Crucial Conversations with Joseph Grenny

According to the author of “Crucial Conversations,” Joseph Grenny, crucial conversations are a discussion between two or more people where the stakes are high. Sometimes our opinions vary, and our emotions run strong. How do we deal with conversations like that? Learn how to navigate crucial conversations successfully—while maintaining your relationships—in this episode of Negotiations Ninja!

Outline of This Episode

  • [1:49] Learn more about Joseph Grenny
  • [3:38] How to have crucial conversations
  • [6:24] What is your “style under stress?”
  • [13:03] Crucial conversations in the workplace
  • [16:01] Why we handle personal stress differently
  • [18:02] Joseph’s nonprofit: The Other Side Academy
  • [20:12] You can tell the truth in a loving way
  • [23:18] How do you maintain the changes you make

Crucial conversations are difficult because they’re threatening

We must recognize that our inability to have crucial conversations is the problem. It isn’t a division about opinions. Opinions become more entrenched the more threatened we feel. There’s always tension between two competing values—safety and prosperity. Your instant response is: Can I survive this moment? What are the results I’d like to achieve? 

The challenge in achieving prosperity is that we reframe everything as a safety issue. We feel psychologically threatened during these conversations, which heightens anxiety and causes us to show up defensively. That trumps the ability to have an effective conversation about what would make us more prosperous.

What would heal the world? What would make us feel safer? What would improve the economy, our organization, or our families? Humans are wired to prioritize safety and prosperity in very specific ways. The part of our brain that retains operational control is the part that keeps us alive.

If I perceive someone as different, they represent a threat to me and my interests. That drives how I respond to the entire potential engagement. But if we learn to recognize and manage this tendency, we can thrive. So you have to start by learning your “style under stress.”

▸ TASK PROMPT: In the text on crucial conversations, which two competing values are said to always have tension between them?

▸ GIVEN MATERIAL:

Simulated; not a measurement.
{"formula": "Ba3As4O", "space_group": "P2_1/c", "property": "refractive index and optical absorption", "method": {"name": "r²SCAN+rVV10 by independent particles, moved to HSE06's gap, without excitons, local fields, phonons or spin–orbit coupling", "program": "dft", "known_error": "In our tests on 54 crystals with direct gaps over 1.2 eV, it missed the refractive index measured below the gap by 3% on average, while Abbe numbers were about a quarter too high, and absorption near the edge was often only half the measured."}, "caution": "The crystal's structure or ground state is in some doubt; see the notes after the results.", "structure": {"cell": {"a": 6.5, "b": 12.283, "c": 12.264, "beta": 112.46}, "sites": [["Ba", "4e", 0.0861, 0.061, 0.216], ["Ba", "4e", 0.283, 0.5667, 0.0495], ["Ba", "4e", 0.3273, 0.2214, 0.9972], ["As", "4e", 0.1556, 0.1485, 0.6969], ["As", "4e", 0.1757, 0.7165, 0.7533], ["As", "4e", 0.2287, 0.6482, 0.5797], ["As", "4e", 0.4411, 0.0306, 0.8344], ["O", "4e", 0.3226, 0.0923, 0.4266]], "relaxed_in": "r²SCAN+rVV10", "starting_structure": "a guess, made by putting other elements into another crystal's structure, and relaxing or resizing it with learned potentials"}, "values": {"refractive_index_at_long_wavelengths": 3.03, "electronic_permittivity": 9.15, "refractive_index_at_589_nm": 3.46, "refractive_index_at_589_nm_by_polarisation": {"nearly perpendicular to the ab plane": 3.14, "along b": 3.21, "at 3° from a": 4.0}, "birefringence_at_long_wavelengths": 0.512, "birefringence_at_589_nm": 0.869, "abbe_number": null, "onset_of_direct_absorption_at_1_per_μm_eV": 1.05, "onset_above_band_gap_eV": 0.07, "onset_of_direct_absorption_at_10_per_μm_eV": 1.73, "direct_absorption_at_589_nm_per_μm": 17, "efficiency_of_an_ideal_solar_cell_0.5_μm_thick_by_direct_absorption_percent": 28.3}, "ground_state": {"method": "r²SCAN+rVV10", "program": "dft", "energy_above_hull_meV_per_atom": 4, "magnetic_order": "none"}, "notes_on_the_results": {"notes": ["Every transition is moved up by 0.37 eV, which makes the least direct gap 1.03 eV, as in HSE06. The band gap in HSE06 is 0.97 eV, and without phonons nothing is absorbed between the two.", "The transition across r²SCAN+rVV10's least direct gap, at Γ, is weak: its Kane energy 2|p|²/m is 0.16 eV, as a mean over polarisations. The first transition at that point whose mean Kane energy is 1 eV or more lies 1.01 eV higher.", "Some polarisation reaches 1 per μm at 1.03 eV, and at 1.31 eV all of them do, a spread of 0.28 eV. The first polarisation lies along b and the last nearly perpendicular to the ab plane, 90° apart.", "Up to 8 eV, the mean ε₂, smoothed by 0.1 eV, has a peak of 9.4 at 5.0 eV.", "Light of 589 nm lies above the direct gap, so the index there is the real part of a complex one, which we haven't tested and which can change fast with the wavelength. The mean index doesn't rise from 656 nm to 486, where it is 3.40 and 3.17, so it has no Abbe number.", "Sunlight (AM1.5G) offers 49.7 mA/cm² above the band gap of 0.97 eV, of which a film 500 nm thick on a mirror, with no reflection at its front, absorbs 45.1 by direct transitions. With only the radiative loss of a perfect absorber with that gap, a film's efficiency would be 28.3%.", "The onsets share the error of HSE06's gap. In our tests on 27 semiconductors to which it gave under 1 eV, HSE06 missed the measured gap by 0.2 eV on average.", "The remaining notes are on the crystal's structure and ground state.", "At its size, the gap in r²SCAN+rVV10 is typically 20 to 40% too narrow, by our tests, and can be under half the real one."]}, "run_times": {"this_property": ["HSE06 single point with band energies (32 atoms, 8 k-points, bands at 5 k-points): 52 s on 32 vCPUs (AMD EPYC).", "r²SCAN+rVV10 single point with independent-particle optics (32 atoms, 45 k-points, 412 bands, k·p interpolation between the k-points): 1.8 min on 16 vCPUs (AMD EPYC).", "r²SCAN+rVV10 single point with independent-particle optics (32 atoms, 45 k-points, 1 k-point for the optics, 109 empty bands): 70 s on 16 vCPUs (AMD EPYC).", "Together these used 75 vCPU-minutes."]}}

▸ ANSWER TO THE EXERCISE: Safety and prosperity.